This isn’t a drill. After a six-year hiatus following her departure from Celine as creative director, months of teasers, and a postponed launch date, Phoebe Philo is officially back.
On Monday, the designer’s eponymous brand, of which LVMH holds a minority stake, was unveiled to the world via phoebephilo.com. The dedicated website has had fashion enthusiasts in a chokehold since it opened up for registration this July.
Philo’s debut drop, coined A1, puts a playfully perverse spin on new-age minimalism. Made up of 150 curated pieces, many of which quickly sold out, the collection combines boiled wool trenches, leather bomber jackets, asymmetric silk tops, and distressed fringed trousers. Accessories include squishy oversized bags and square-toe loafers, plus a 23-karat gold chunky necklace made up of the repeating word “Mum.”
The long-awaited comeback represents a new era of seasonless fashion for Philo, according to the brand. Accompanied by a carmine red logo and an image-heavy landing page, items selling out within hours, despite site malfunctions, attests to Philo's industry power.
The designer’s impact on fashion is indelible. Even with the likes of Loewe, The Row, and Jil Sander now populating the quiet luxury arena, Philo’s influence can be felt in almost every corner of the sartorial landscape, from Daniel Lee’s Burberry to Matthieu Blazy’s Bottega Veneta.
Philo’s return to the spotlight may be one of the most-anticipated launches in recent fashion history, but that doesn’t make the proclaimed “messiah” exempt from critique. Shortly after launching, criticisms on pricing and an inexcusably paltry size guide came flooding in.
“Imagine starting a brand in the year of our lord 2023 and not considering size diversity,” stylist and editor Gabriella Karefa-Johnson penned on Instagram.
Prices start at 450 for a pair of goggle-esque sunglasses and top 25,000 for a shearling coat. Sizes range from XS to XL; XS is equivalent to a US 2, while XL caters to a US 10.
Philo’s approach to luxury, which excludes plus-size shoppers, reaffirms fashion’s long-standing problem with inclusivity. If one of the industry’s most illustrious tastemakers isn’t moving the needle, then who will?
Previous allegations of racism have also resurfaced in light of Philo’s return; in 2013, models Iman, Naomi Campbell, and Bethann Hardison called the designer out for not hiring black models.
Responses from China’s Philophiles are just as mixed. Following the inaugural edit’s release, netizens swamped Weibo with reactions. One user penned, “Wow, this bag is £8,500. With this money, why not buy Hermès?”
Another netizen commented, “After waiting for so long and being postponed so many times, it’s still the same formula and not impressive at all, and it’s not as practical as The Row.”
Philo’s label has confirmed that it will adopt a direct-to-consumer approach, meaning items will only ever be available via phoebephilo.com (excluding secondary resale platforms).
This decision to eschew multi-brand retailers isn’t surprising.

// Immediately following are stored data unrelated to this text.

DFT results

Calculations on BAs grown in a hydrogen ambient (10^−2 bar, 750 °C, anion share 1) with Be at a doping level of 10^19.3 cm⁻³ and given a post-growth anneal at 750 °C with VASP (PBEsol) yield a log10 of the holes per cm³ of 19.30, an acceptor level of 0.0454 eV and a supersaturation of -0.109 eV.
Calculations on rhombohedral GeNF (space group #166) with r2SCAN+rVV10 yield a calculated band gap of 3.57 eV.
Calculations on tetragonal UAsS (space group #129) with r2SCAN yield an elongation of the equilibrium shape of 1, a flatness of the equilibrium shape of 1.42, a share of the equilibrium shape on its main form of face of 42 %, a mean surface energy of the equilibrium shape of 0.77 J/m², a formation energy of a 5 nm particle of -1.345 eV per atom and a sphericity of the equilibrium shape of 0.90.
With r2SCAN, we obtain for LuRh2Sb (space group Fm-3m) a volume of 17.5 Å³ per atom.
With VASP (PBEsol with hybrid band edges), we obtain for Ge grown at 450 °C and doped with Ga to 10^20.35 cm⁻³ (remark: in holes, at the solubility limit) a log10 of the doping limit per cm³ of 20.19.
Calculations on rhombohedral Li₂Sr₃Rh₇ (space group #166) with r2SCAN (remark: the magnetic order is undecided) yield a largest atomic moment of 0.29 μB, a magnetisation of 0.09 T, a size of the spin polarisation at Fermi level of 7 % and a lead of parallel spins over the best other order of 0.0 meV per magnetic atom.
With PBE, we obtain for the (0001) surface of SnNbS2 (space group P63/mmc) a surface energy of 0.36 J/m².
Calculations on YOBr (space group P4/nmm) with rev-vdW-DF2 yield a density of 5.02 g/cm³.
With PBE, we obtain for the (100) surface of LaPt4In (space group F-43m) a work function of 3.30 eV.
With r2SCAN+rVV10, we obtain for a (111) slab of cubic Pt₂TiSn (space group #225) a surface energy of 1.21 J/m².
With r2SCAN, we obtain for trigonal KHf₂N₃ (space group #164) a volume of 13.9 Å³ per atom.
Calculations on Si: silicon with 2 Pt and 2 H added, structure eb4012 with r2SCAN yield an energy from the start of -0.43 eV.
Calculations on the Ag epilayer grown at 0.1 monolayers/s on a (100)-oriented Ag substrate at 285 K with PBE hop and exchange barriers with kinetic Monte Carlo yield an atoms swapped into the seed of 0.0 %.
Calculations on KLaSnO4 (space group P-421m) with r2SCAN yield a formation energy of -2.49 eV per atom.
Calculations on trigonal Ni₂Ga₂Ge (space group #164) with r2SCAN yield a shear modulus of 60 GPa and a Young's modulus of 157 GPa.
With r2SCAN, we obtain for trigonal KNa₃Th₂P₄ (space group #164) a net magnetic moment of 0.00 μB per atom.
Calculations on monoclinic Zr₆Pd₁₁ (space group #12) with r2SCAN yield a density of 9.67 g/cm³, an energy above competing phases of 31 meV/atom, a cohesive energy of 5.42 eV/atom and a states at Fermi level of 0.44 per eV per atom.
Calculations on orthorhombic TlCuHfS₃ (space group #63) with HSE06 yield a calculated least direct gap of 1.75 eV.
With PET-MAD, on a structure that it relaxed and DFT didn't, we obtain for the (10-11) surface of ThIr3B2 (space group P6/mmm) an adsorption energy of N by a learned potential, which relaxed the structure of -2.59 eV.
With r2SCAN+rVV10, we obtain for monoclinic BaAl₂ThN₄ (space group #4) a density of 6.65 g/cm³, an energy above competing phases of 135 meV/atom and a cohesive energy of 5.86 eV/atom.
Calculations on cubic ThSn (space group #225) with PBE yield a volume of 33.0 Å³ per atom.
With our DFT code (r2SCAN), we obtain for GaSb grown in a hydrogen ambient (10^−1 bar, 700 °C, anion share 0.8) with Be at a doping level of 10^19.8 cm⁻³ and given a post-growth anneal at 400 °C a log10 of the holes per cm³ of 19.80, an acceptor level of 0.00997 eV, a log10 of the solubility per cm³ of 20.58 and a supersaturation of -0.470 eV.
Calculations on tetragonal ZrNi₂Si₂ (space group #139) with linear response in LDA yield a largest Stoner factor of 0.49.
With r2SCAN, we obtain for monoclinic LiVO₃·H₂O (space group #4) a formation energy of -1.94 eV per atom.
With r2SCAN, we obtain for tetragonal PrNiSi (space group #109) a formation energy of -0.73 eV per atom.
Calculations on rhombohedral Sc₂CCl₂ (space group #166) with r2SCAN+rVV10 yield a barrier to sliding of 1.03 meV/Å².
Calculations on rhombohedral NaLaSe₂ (space group #166) with r2SCAN+rVV10 yield a density of 4.74 g/cm³, an energy above competing phases of -46 meV/atom and a cohesive energy of 4.70 eV/atom.
Calculations on trigonal calcium iodide (space group #164) with rev-vdW-DF2 yield a density of 4.08 g/cm³ and an energy above competing phases of -652 meV/atom. Experimentally, CaI2 (P-3m1) has a density of 3.956 g/cm³.
With r2SCAN+rVV10, we obtain for ArTl2ThN2 (space group R-3m) a volume of 24.9 Å³ per atom.
Calculations on the Te–Sn pair in 4-µm-thick silicon with a doping concentration of 6.2×10¹⁴ cm⁻³ with drift-diffusion with capture rates from HSE06-corrected PBE levels and PBE couplings yield a log10 of the dark current of -19.2 A/cm².
With VASP (PBEsol), we obtain for CuGaSe₂–CuGaS₂ alloy (27% CuGaS₂) doped with P to 10^18 cm⁻³ and grown at 575 °C at anion share 0.5 and copper share 0.9 a log10 of the compensating charge per cm³ of 15.15 and a supersaturation of 0.119 eV.
Calculations on YBi2O4F (space group P4/mmm) with HSE06+D3 yield a calculated least direct gap of 2.57 eV and a density of 8.21 g/cm³.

Simulation summary

compound	space group	system	method	remark	result	measured
Ga8SnGeO16	P-1	-	r2SCAN	-	harmonic average of the effective mass of holes over crystal directions 3.252 m_e	-
InLiSe	P4/mmm	-	MS2	doubtful	⟨v_F⟩ 7.250 10⁵ m/s	-
NiAg	R-3m	under uniaxial strain of +0.5% in the [0001] direction	PBEsol	-	lattice parameter along the a axis 2.686 angstrom; unit cell dimension c 13.02 angstrom; density 10.20 g/cm³; average nearest-neighbor distance 2.667 angstrom; shortest bond length from Ni to its first coordination sphere 2.667 angstrom; first-shell Ni bond distance (max.) 2.686 angstrom	-
Zn2SnGeO6	R3	+2.25% (0001) biaxial strain, out-of-plane dimension fixed	PBEsol	-	harmonic average of the effective mass of holes over crystal directions 2.696 m_e	-
In2PAs	P-4m2	-	PBE	-	average volume per atom 28 A^3/atom	-
AlIn4GaS6	-	atomically thin sheet	PBE	-	calculated smallest valence-to-conduction band gap at the same k-point 1.966 eV	-
PtNi2Cu4	R3m	under uniaxial strain of +1% in the [0001] direction	EAM (force field)	-	strain energy E_s 0.787 meV per atom; uniaxial stress (tension positive) 2.109 GPa	-
NbPF	Cmmm	-3.6% uniaxial strain along [010]	PBEsol	-	N(E) within ~0.2 eV of E_F 0.501 states/eV per atom; uniaxial stress (tension positive) -13.70 GPa	-
beta-MoSi2	P6222	-	PET-OMat-S (machine-learned potential)	-	lowest optical-branch frequency at the BZ center (negative for an imaginary mode) 178.9 cm⁻¹	-
TiPtSe4	P2/m	-	PBE+D3(BJ)	-	density 7.465 g/cm³; average nearest-neighbor distance 2.539 angstrom; lattice parameter along the a axis 5.645 angstrom; b lattice parameter 3.644 angstrom; unit cell dimension c 6.046 angstrom; lattice angle β of the conventional cell 91.64 °	-
Cu2NBr	P-4m2	keeping the Cu2NCl lattice	PBE	-	N(E) within ~0.2 eV of E_F 0.475 states/eV per atom; ⟨v_F⟩ 4.252 10⁵ m/s	-
Cd4Te3Se	P-43m	-	PBE+D3(BJ)	-	lowest optical-branch frequency at the BZ center (negative for an imaginary mode) 21.87 cm⁻¹	-
Nb2WMoO8	Cmm2	-	PET-OMat-S (machine-learned potential)	doubtful: it relaxed to a cell whose proportions differ from the given one's by over 8%	compression modulus 193 GPa	-
cubic Laves phase CaPd2	-	-	r2SCAN	without LO-TO splitting	highest phonon wavenumber at q = 0 (without LO–TO splitting) 250 cm⁻¹	-
LiErV3O8	P3m1	-	PBE+U	-	average volume per atom 11 A^3/atom	-
PtNi3GeSi3	Pm	+2% biaxial strain in the (010) plane	PBE	-	average volume per atom 14 A^3/atom	-
SnC6	P6/mmm	-	optB88-vdW	-	N(E) within ~0.2 eV of E_F 0.256 states/eV per atom	-
Na4FeO3	Cc	under uniaxial strain of +2% in the [001] direction	PET-OMat-S (machine-learned potential)	-	strain energy E_s 1.132 meV per atom; uniaxial stress (tension positive) 1.153 GPa	-
GeSc2Te4	I-4m2	-	optB88-vdW	-	average volume per atom 30 A^3/atom	-
SnSi5Ge6	Cm	-1.2% uniaxial strain along [100]	PBE	doubtful: the gap is so narrow that the bands may be inverted	harmonic average of the effective mass of holes over crystal directions 0.103 m_e	-
rutile-type TaO2	-	-	PBEsol	-	average volume per atom 12 A^3/atom	TaO2 (I41/a): volume = 11.31 Å³/atom (diffraction)
BaAl2TiO6	I-42m	-	rigid-ion Morse (force field)	doubtful: it relaxed to a cell whose proportions differ from the given one's by over 8%	lowest optical-branch frequency at the BZ center (negative for an imaginary mode) -167.3 cm⁻¹	-
SbFeNi2O6	R3	-	PBE	doubtful	N(E) within ~0.2 eV of E_F 0.241 states/eV per atom; spin polarization near E_F -99.26 %	-
ScGaN2	P3m1	(11-20) biaxial strain, ε = +2%	PBE	-	perpendicular strain ε_⊥ along the (11-20) normal -1.562 %	-
ScCdInO4	Imma	under uniaxial strain of +1.5% in the [100] direction	PBE	-	average electron effective mass 0.26 m_e	-
SnGeO4	Cmmm	+1.2% uniaxial strain along [010]	r2SCAN	-	calculated smallest valence-to-conduction band gap at the same k-point 1.704 eV	-
Hf3Ta2NbC6	C2/m	-	PBE	-	lattice parameter along the a axis 16.72 angstrom; b lattice parameter 3.216 angstrom; unit cell dimension c 5.594 angstrom; density 12.43 g/cm³; average nearest-neighbor distance 2.259 angstrom; lattice angle β of the conventional cell 109.4 °	-
NaLi5P2	P3m1	-	HSE06@PBE	-	calculated E_g 1.6 eV	-
CuSn	P6/mmm	-	r2SCAN+rVV10	-	N(E) within ~0.2 eV of E_F 0.384 states/eV per atom	-
cubic SrZrO3	Pm-3m	-	PBE	-	calculated E_g 3.3 eV	-
NiAs-type MnSe	P63/mmc	-	HSE06	-	magnetization M 0.0 Bohr magnetons per atom	-
hexagonal GeSb4Te7	-	(0001) biaxial strain, ε = -2.4%	HSE03	-	calculated smallest valence-to-conduction band gap at the same k-point 0.513 eV	-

As Philo builds a new fashion universe on her own terms, the designer is proving that her name alone is worth its weight in style gold.
There was no massive media campaign, no runway show, and no celebrity ambassadorships in the run-up to the brand’s launch, yet the designer’s resurgence was one of the most talked-about fashion news in decades.
Staging a comeback is no easy feat, especially in a climate driven by media brouhaha. But in an era where good clothes are no longer enough to excuse antiquated values, especially those related to diversity, Philo may have already found herself falling behind.